Connection.configure carries reusable defaults. source.configure carries per-dataflow overrides. For read behavior, DataCoolie merges them with source overrides winning over connection defaults.

Source at a glance¶

"source": {
  "connection_name":    "my_conn",                    
  "schema_name":        "sales",                     
  "table":              "orders",                    
  "query":              "SELECT * FROM sales.orders",
  "python_function":    "mypkg.loaders.load_orders", 
  "watermark_columns":  ["updated_at"],
  "configure": {
    "read_options": { "separator": ";" },
    "endpoint": "/orders"
  }
}

Field	When you use it
`connection_name`	Always — must match a connection name
`schema_name`	The source lives under a folder / schema namespace
`table`	File folder, lakehouse table, or database table
`query`	Database query mode instead of table mode
`python_function`	Function-source mode instead of a physical table
`watermark_columns`	Incremental loading
`configure`	Per-dataflow overrides such as `read_options`, API endpoint, API params

In practice, you normally use one selector style per source:

table for file/lakehouse/database table reads
query for database query reads
python_function for function reads

watermark_columns enables incremental loading — DataCoolie remembers the max value from the previous run and only reads new rows on the next run.

Decide source type¶

Source family	Connection shape	Typical source fields
File	`connection_type: file`, file format	`schema_name`, `table`, `watermark_columns`, `configure.read_options`
Lakehouse	`connection_type: lakehouse`, `delta` or `iceberg`	`schema_name`, `table`, `watermark_columns`
Database	`connection_type: database`, `format: sql`	`table` or `query`, `schema_name`, `watermark_columns`
REST API	`connection_type: api`, `format: api`	`configure.endpoint`, `configure.params/body`, pagination, watermark push-down
Python function	`connection_type: function`, `format: function`	`python_function`, `watermark_columns`, custom `source.configure`

File source (CSV, Parquet, JSON, JSONL, Avro, Excel)¶

Use when your data is in flat files on local disk, cloud object storage (S3, ADLS, GCS), or a Fabric/Databricks lakehouse path.

{
  "name":            "raw_files",
  "connection_type": "file",
  "format":          "csv",
  "configure": {
    "base_path":             "data/input",
    "read_options":          { "separator": ";" },
    "use_hive_partitioning": true,
    "date_folder_partitions": "{year}/{month}/{day}"
  }
}

Option	Required	Notes
`base_path`	yes	Root folder. For S3: `s3://my-bucket/raw`. For ADLS: `abfss://container@account.dfs.core.windows.net/raw`
`read_options`	no	Reader defaults for this connection. `source.configure.read_options` can override them per dataflow
`use_hive_partitioning`	no	Enables partition-folder discovery like `country=VN/year=2026/`
`date_folder_partitions`	no	Date-folder pattern such as `{year}/{month}/{day}` for folder pruning
`backward_days` / `backward`	no	Re-read a historical window behind the last watermark
`use_schema_hint`	no	Defaults to `true`; disable to ignore `schema_hints` for this connection
`format`	yes	One of `csv`, `parquet`, `json`, `jsonl`, `avro`, `excel`

Dataflow source block:

"source": { "connection_name": "raw_files", "schema_name": "sales", "table": "orders" }

Reads the folder at data/input/sales/orders.

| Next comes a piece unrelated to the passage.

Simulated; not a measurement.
{"series": "on α-cristobalite SiO₂(101) with 4.9 single silanols per nm²: M(acac)₂ binds at O–H and loses acac as Hacac", "what_changes": "the central atom M", "about": "These values are gathered from the members' own records, and the series may have further members that aren't given here. A pair of members is compared in the methods that have both. The methods disagree on it if two put it in opposite orders, each by more than any stated margin, and it's otherwise too close to tell if one is within that margin. Signs are counted likewise. A percentage is null where the mean size is within the margin. Agreement between methods doesn't show that they're right.", "quantities": [{"quantity": "the barrier from the lowest earlier minimum on the surface to the saddle, in eV", "methods_and_checks": ["Plane-wave PAW DFT on slabs in the DFT code, with no zero-point terms. A learned potential proposed the structures, r²SCAN+rVV10 converged them, and any other method is a single point on those. This sort of step missed our check against measurements. Against 4 measured apparent activation energies, of silanes with silica's OH and of water with Al–CH₃, with zero-point terms added, r²SCAN+rVV10 was off by 0.27 eV on average (31% of their mean size), and too low in 2. On the same structures the error was 0.26 eV (30%) in HSE06-D3(BJ), 0.28 eV (33%) in rev-vdW-DF2, 0.48 eV (56%) in RPBE. Of 5 differences over 0.3 eV between those cases, r²SCAN+rVV10 had the right sign in 3, and was off by 0.45 eV (55%) on average. One reference was measured in supercritical CO₂, and one is our slope through two measured rates. No barrier of a metal precursor, or on a nitride, was checked. As a rough test of energies, one molecule's ligand exchanges in r²SCAN+rVV10 released this share of a whole cycle's measured heat, which includes the film's condensation: 72% for Al₂O₃. RPBE has no dispersion term, so can put a state that dispersion binds, as it does a large adsorbed molecule, far too high. The methods' agreement is therefore also counted without it."], "members": [{"member": "Cu", "note": "Its own record lists a doubt. A search over the whole face found a deeper well than the one that it has.", "r²SCAN+rVV10": 0.39, "HSE06-D3(BJ)": 0.37, "rev-vdW-DF2": 0.48, "RPBE": 0.56, "ωB97M-V": 0.38}, {"member": "Ni", "note": "Its own record lists a doubt.", "r²SCAN+rVV10": 1.05, "HSE06-D3(BJ)": 0.87, "rev-vdW-DF2": 1.17, "RPBE": 1.12, "ωB97M-V": 0.95}], "agreement": {"margin": 0.03, "all methods but RPBE": {"on_each_member's_sign": {"agree": 2, "disagree": 0}, "on_each_pair's_order": {"agree": 1, "disagree": 0}}, "all methods": {"on_each_member's_sign": {"agree": 2, "disagree": 0}, "on_each_pair's_order": {"agree": 1, "disagree": 0}}, "HSE06-D3(BJ) against r²SCAN+rVV10": {"on_each_member's_sign": {"agree": 2, "disagree": 0}, "on_each_pair's_order": {"agree": 1, "disagree": 0}, "mean_difference": -0.1, "mean_absolute_difference_as_percent_of_the_mean_size": 13.9, "mean_absolute_difference_in_changes_between_members_as_percent_of_their_mean_size": 24.2}, "rev-vdW-DF2 against r²SCAN+rVV10": {"on_each_member's_sign": {"agree": 2, "disagree": 0}, "on_each_pair's_order": {"agree": 1, "disagree": 0}, "mean_difference": 0.105, "mean_absolute_difference_as_percent_of_the_mean_size": 14.6, "mean_absolute_difference_in_changes_between_members_as_percent_of_their_mean_size": 4.5}, "ωB97M-V against r²SCAN+rVV10": {"on_each_member's_sign": {"agree": 2, "disagree": 0}, "on_each_pair's_order": {"agree": 1, "disagree": 0}, "mean_difference": -0.055, "mean_absolute_difference_as_percent_of_the_mean_size": 7.6, "mean_absolute_difference_in_changes_between_members_as_percent_of_their_mean_size": 13.6}, "RPBE against r²SCAN+rVV10": {"on_each_member's_sign": {"agree": 2, "disagree": 0}, "on_each_pair's_order": {"agree": 1, "disagree": 0}, "mean_difference": 0.12, "mean_absolute_difference_as_percent_of_the_mean_size": 16.7, "mean_absolute_difference_in_changes_between_members_as_percent_of_their_mean_size": 15.2}}}, {"quantity": "the largest rise on the whole way from the reactants to the products, any desorption included, in eV", "methods_and_checks": ["Plane-wave PAW DFT on slabs in the DFT code, with no zero-point terms. A learned potential proposed the structures, r²SCAN+rVV10 converged them, and any other method is a single point on those. This sort of step missed our check against measurements. Against 4 measured apparent activation energies, of silanes with silica's OH and of water with Al–CH₃, with zero-point terms added, r²SCAN+rVV10 was off by 0.27 eV on average (31% of their mean size), and too low in 2. On the same structures the error was 0.26 eV (30%) in HSE06-D3(BJ), 0.28 eV (33%) in rev-vdW-DF2, 0.48 eV (56%) in RPBE. Of 5 differences over 0.3 eV between those cases, r²SCAN+rVV10 had the right sign in 3, and was off by 0.45 eV (55%) on average. One reference was measured in supercritical CO₂, and one is our slope through two measured rates. No barrier of a metal precursor, or on a nitride, was checked. As a rough test of energies, one molecule's ligand exchanges in r²SCAN+rVV10 released this share of a whole cycle's measured heat, which includes the film's condensation: 72% for Al₂O₃. RPBE has no dispersion term, so can put a state that dispersion binds, as it does a large adsorbed molecule, far too high. The methods' agreement is therefore also counted without it."], "members": [{"member": "Cu", "note": "Its own record lists a doubt. A search over the whole face found a deeper well than the one that it has.", "r²SCAN+rVV10": 1.59, "HSE06-D3(BJ)": 1.5, "rev-vdW-DF2": 1.41, "RPBE": 0.7, "ωB97M-V": 1.55}, {"member": "Ni", "note": "Its own record lists a doubt.", "r²SCAN+rVV10": 1.52,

Per-dataflow file overrides¶

If one dataset needs special reader settings, override the connection-level defaults in source.configure:

"source": {
  "connection_name": "raw_files",
  "schema_name": "sales",
  "table": "orders",
  "configure": {
    "read_options": {
      "separator": "|",
      "encoding": "utf8-lossy"
    }
  }
}

File-source incremental cases¶

File readers support more than simple row-level watermarks:

Pattern	How it works
Row-column watermark	CSV/JSON/Excel are fully scanned, then filtered in the engine
File modification watermark	Use `__file_modification_time` in `watermark_columns`
Date-folder pruning	`date_folder_partitions` lets the reader prune old folders before reading
Historical replay window	`backward_days` / `backward` re-opens a look-back window

File reads also inject file lineage columns such as __file_name, __file_path, and __file_modification_time.

Internal folder watermark

When you use date_folder_partitions, DataCoolie stores the folder-level watermark internally as __date_folder_partition__. You normally do not need to author that field yourself; the reader maintains it.

Excel is read-only

Excel (format: "excel") can only be a source. You cannot write Excel as a destination.

Lakehouse source (Delta or Iceberg)¶

Use when reading from a Delta table on a lakehouse (Databricks, Fabric, local Delta folder, or S3 Delta Lake), or an Iceberg table registered in a catalog.

{
  "name":            "bronze_lake",
  "connection_type": "lakehouse",
  "format":          "delta",
  "configure": {
    "base_path": "data/output/bronze"
  }
}

Dataflow source block:

"source": {
  "connection_name":   "bronze_lake",
  "schema_name":       "sales",
  "table":             "orders",
  "watermark_columns": ["updated_at"]
}

For Databricks Unity Catalog or Fabric Lakehouse, set catalog and database instead of base_path:

{
  "name":            "unity_bronze",
  "connection_type": "lakehouse",
  "format":          "delta",
  "catalog":         "my_catalog",
  "database":        "bronze",
  "configure":       {}
}

Table is then referenced by name: schema_name maps to the schema, table to the table. Leave schema_name empty when the Unity Catalog layout only uses three parts (catalog.database.table).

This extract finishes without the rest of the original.